### Work to be completed
Working from the records below, repeat exactly the lines starting at the line that contains "(universal index) 0.33" and ending at the line that contains "11. tetragonal copper", inclusive.

▼▼▼

* Ga2Pu (No. 191): DFT (r2SCAN) unscreened Drude plasma energy 4.33 eV, lowest bare plasma energy over all polarisations 3.74 eV, energy of the lowest plasmon mode 14.10 eV, solar absorptance of an opaque sample 46 %, luminous transmittance of a 10 nm thick film 23 %, spectral width of the indefinite-permittivity range 0.00 eV
* Eu2SiN3 (No. 64): DFT (r2SCAN) volume scaling exponent of the magnetic moment 0.08, incompressibility K 133 GPa
* SrNiPdZn (R3m): DFT (r2SCAN) magnitude of CQ(Ni) 12.1 MHz, position of the highest-frequency peak in the nickel NQR spectrum 6.07 MHz, principal EFG component Vzz at the Pd site 9.45 ×10²¹ V/m², η of the EFG at Pd 0.00, magnitude of CQ(Pd) 151 MHz, position of the highest-frequency peak in the palladium NQR spectrum 45.2 MHz
* Ga3Pd4MgLa2 (No. 115): DFT (r2SCAN) ΔEf -0.82 eV/atom
* C4N4Te (No. 19): r2SCAN+rVV10 shifted to the HSE06 gap real part of the refractive index for E ∥ a at 589 nm 2.66, real part of the refractive index for E ∥ b at 589 nm 2.35, nc(589 nm) 2.21
* GaYBaS4 (No. 11): r2SCAN+rVV10 principal EFG component Vzz at the Ba site -7.50 ×10²¹ V/m², η of the EFG at Ba 0.25, magnitude of CQ(Ba) 42.8 MHz, position of the highest-frequency peak in the barium NQR spectrum 21.6 MHz, principal EFG component Vzz at the Y site -6.85 ×10²¹ V/m², η of the EFG at Y 0.99
* GaZn2Ir (No. 194): DFT (r2SCAN) unscreened Drude plasma energy 5.82 eV, lowest bare plasma energy over all polarisations 4.79 eV, energy of the lowest plasmon mode 16.55 eV, solar absorptance of an opaque sample 40 %, luminous transmittance of a 10 nm thick film 32 %, spectral width of the indefinite-permittivity range 0.00 eV
* HfV2B6 (P6/mmm): DFT (r2SCAN) ΔEf -0.80 eV/atom
* Bi2GaK3 (No. 72): r2SCAN+rVV10 cell volume per atom 39.5 Å^3/atom
* Co3La2 (No. 164): r2SCAN+rVV10 imaginary part of the interband dielectric function at 3 eV 15, imaginary part of the interband dielectric function at 5 eV 5.4
* OsOBr2 (No. 71): r2SCAN+rVV10 cell volume per atom 20.8 Å^3/atom
* Al2GaV (No. 139): DFT (r2SCAN) shear modulus 106 GPa, Young's modulus (Y) 251 GPa, Poisson's ratio σ 0.18, crystal density 5.03 g/cm³, incompressibility K 132 GPa, elastic anisotropy (universal index) 0.33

First-principles data

Within r2SCAN, YScAlInN4 (Cm) (1 + 1 superlattice) is found to have a mean distance from In to its 6 nearest neighbours of 2.365 Å and a mean distance from Al to its 6 nearest neighbours of 2.236 Å.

1. cubic WAu7 intermetallic (Fm-3m, no. 225): PET-OMat-S (machine-learned potential) V/N 18 Å^3/atom
2. triclinic GaAlP2Te4Se4 (P1, no. 1), +0.5% uniaxial strain along [100]: DFT-r2SCAN V/N 31 Å^3/atom
3. orthorhombic In6P4SbAs (C222, no. 21): DFT-r2SCAN isotropic aggregate V_S 2.462 km s⁻¹, θ_D^el 270.4 K
4. layered perovskite Sr2RuO4 (I4/mmm), at 10 GPa: DFT-r2SCAN average DOS within approximately ±0.2 eV of the Fermi level 0.443 states/eV per atom
5. tetragonal SbB4N5 (I-4, no. 82): GFN1-xTB (tight binding) m_e* 1.65 m₀
6. orthorhombic ScZr4In intermetallic (Cmmm, no. 65): PET-MAD-S 1.6 (machine-learned potential) frequency of the lowest Γ-point optical mode (negative values denote imaginary frequencies) 98.73 cm-1
7. trigonal MoTiS2Se2 (P3m1, no. 156): r2SCAN+rVV10 average DOS within approximately ±0.2 eV of the Fermi level 0.251 states/eV per atom
8. tetragonal ruthenium germanide RuGe2 (P4/mmm, no. 123): MACE-MPA-0 (machine-learned potential) isotropic shear modulus μ (Hill approximation) 48.62 GPa, E_Hill 131.3 GPa, C11 231.3 GPa, C12 89.70 GPa, C13 95.37 GPa, C33 309.7 GPa
9. tetragonal Hg2Pb6TeSSe6 (I4mm, no. 107): DFT-PBEsol V/N 27 Å^3/atom
10. zinc blende mercury(II) selenide (F-43m, no. 216), +4.5% shear strain between [001] and [110]: mBEEF E_strain 4.525 meV/atom, shear stress σ_s 1.084 GPa
11. tetragonal copper nickel oxide CuNiO2 (I4122, no. 98), +2% biaxial strain in the (100) plane: MS-B86bl average DOS within approximately ±0.2 eV of the Fermi level 0.620 states/eV per atom
12. trigonal Pt4S6SeTe (P3m1, no. 156): DFT (LDA) average DOS within approximately ±0.4 eV of the Fermi level 0.223 states/eV per atom
13. tetragonal ZrSeS (P-4m2, no. 115): MS-B86bl theoretical lowest direct band-gap energy E_dir 0.311 eV
14. monoclinic Co2Ag2Ir3 intermetallic (Cm, no. 8), +1.6% biaxial strain in the (001) plane, other dimensions held: DFT-r2SCAN (remark: doubtful) E_strain 8.783 meV/atom, average in-plane normal stress (+ tensile, − compressive) 5.892 GPa
15. NbSn (I4/mmm), +0.8% uniaxial strain along [001]: SevenNet-0 (machine-learned potential) E_strain 0.483 meV/atom, axial stress under uniaxial loading (tensile positive) 0.807 GPa
16. InGa5P2As4 (Pm), +2.4% biaxial strain in the (001) plane: MS-PBEl theoretical energy gap 0.5 eV
17. monoclinic Sn3Li2SiTe6 (C2/m, no. 12): PET-OMAD-S (machine-learned potential) bulk modulus B_0 40 GPa
18. tetragonal Ti8W intermetallic (I4/mmm, no. 139): HSEsol theoretical energy gap 0.0 eV
19. TaVPt4Ni2 (C222): DFT-r2SCAN V/N 14 Å^3/atom
20. orthorhombic WRuCoAl intermetallic (Pmmm, no. 47): DFT-HSE06 bulk modulus B_0 240 GPa
21. trirutile magnesium ditantalate, -3% uniaxial strain along [110]: r2SCAN+SOC V/N 11 Å^3/atom [measured: unstrained MgTa2O6 (P42/mnm): volume = 11.38 Å³/atom (diffraction)]
22. cubic V7Cu intermetallic (Im-3m, no. 229): DFT-r2SCAN ν (Hill average) 0.397, polycrystalline longitudinal sound velocity 6.069 km s⁻¹, isotropic aggregate V_S 2.507 km s⁻¹, θ_D^el 359.5 K
23. tetragonal hafnium manganese phosphide HfMn2P2 (I4/mmm, no. 139): optB88-vdW (remark: doubtful: it includes the strain energy of another functional's geometry) formation energy -0.7 eV per atom
24. tetragonal NaK2GeOF5 (I4mm, no. 107): DFT-HSE06 theoretical energy gap 5.3 eV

▲▲▲

### Task answer
* Al2GaV (No. 139): DFT (r2SCAN) shear modulus 106 GPa, Young's modulus (Y) 251 GPa, Poisson's ratio σ 0.18, crystal density 5.03 g/cm³, incompressibility K 132 GPa, elastic anisotropy (universal index) 0.33

First-principles data

Within r2SCAN, YScAlInN4 (Cm) (1 + 1 superlattice) is found to have a mean distance from In to its 6 nearest neighbours of 2.365 Å and a mean distance from Al to its 6 nearest neighbours of 2.236 Å.

1. cubic WAu7 intermetallic (Fm-3m, no. 225): PET-OMat-S (machine-learned potential) V/N 18 Å^3/atom
2. triclinic GaAlP2Te4Se4 (P1, no. 1), +0.5% uniaxial strain along [100]: DFT-r2SCAN V/N 31 Å^3/atom
3. orthorhombic In6P4SbAs (C222, no. 21): DFT-r2SCAN isotropic aggregate V_S 2.462 km s⁻¹, θ_D^el 270.4 K
4. layered perovskite Sr2RuO4 (I4/mmm), at 10 GPa: DFT-r2SCAN average DOS within approximately ±0.2 eV of the Fermi level 0.443 states/eV per atom
5. tetragonal SbB4N5 (I-4, no. 82): GFN1-xTB (tight binding) m_e* 1.65 m₀
6. orthorhombic ScZr4In intermetallic (Cmmm, no. 65): PET-MAD-S 1.6 (machine-learned potential) frequency of the lowest Γ-point optical mode (negative values denote imaginary frequencies) 98.73 cm-1
7. trigonal MoTiS2Se2 (P3m1, no. 156): r2SCAN+rVV10 average DOS within approximately ±0.2 eV of the Fermi level 0.251 states/eV per atom
8. tetragonal ruthenium germanide RuGe2 (P4/mmm, no. 123): MACE-MPA-0 (machine-learned potential) isotropic shear modulus μ (Hill approximation) 48.62 GPa, E_Hill 131.3 GPa, C11 231.3 GPa, C12 89.70 GPa, C13 95.37 GPa, C33 309.7 GPa
9. tetragonal Hg2Pb6TeSSe6 (I4mm, no. 107): DFT-PBEsol V/N 27 Å^3/atom
10. zinc blende mercury(II) selenide (F-43m, no. 216), +4.5% shear strain between [001] and [110]: mBEEF E_strain 4.525 meV/atom, shear stress σ_s 1.084 GPa
11. tetragonal copper nickel oxide CuNiO2 (I4122, no. 98), +2% biaxial strain in the (100) plane: MS-B86bl average DOS within approximately ±0.2 eV of the Fermi level 0.620 states/eV per atom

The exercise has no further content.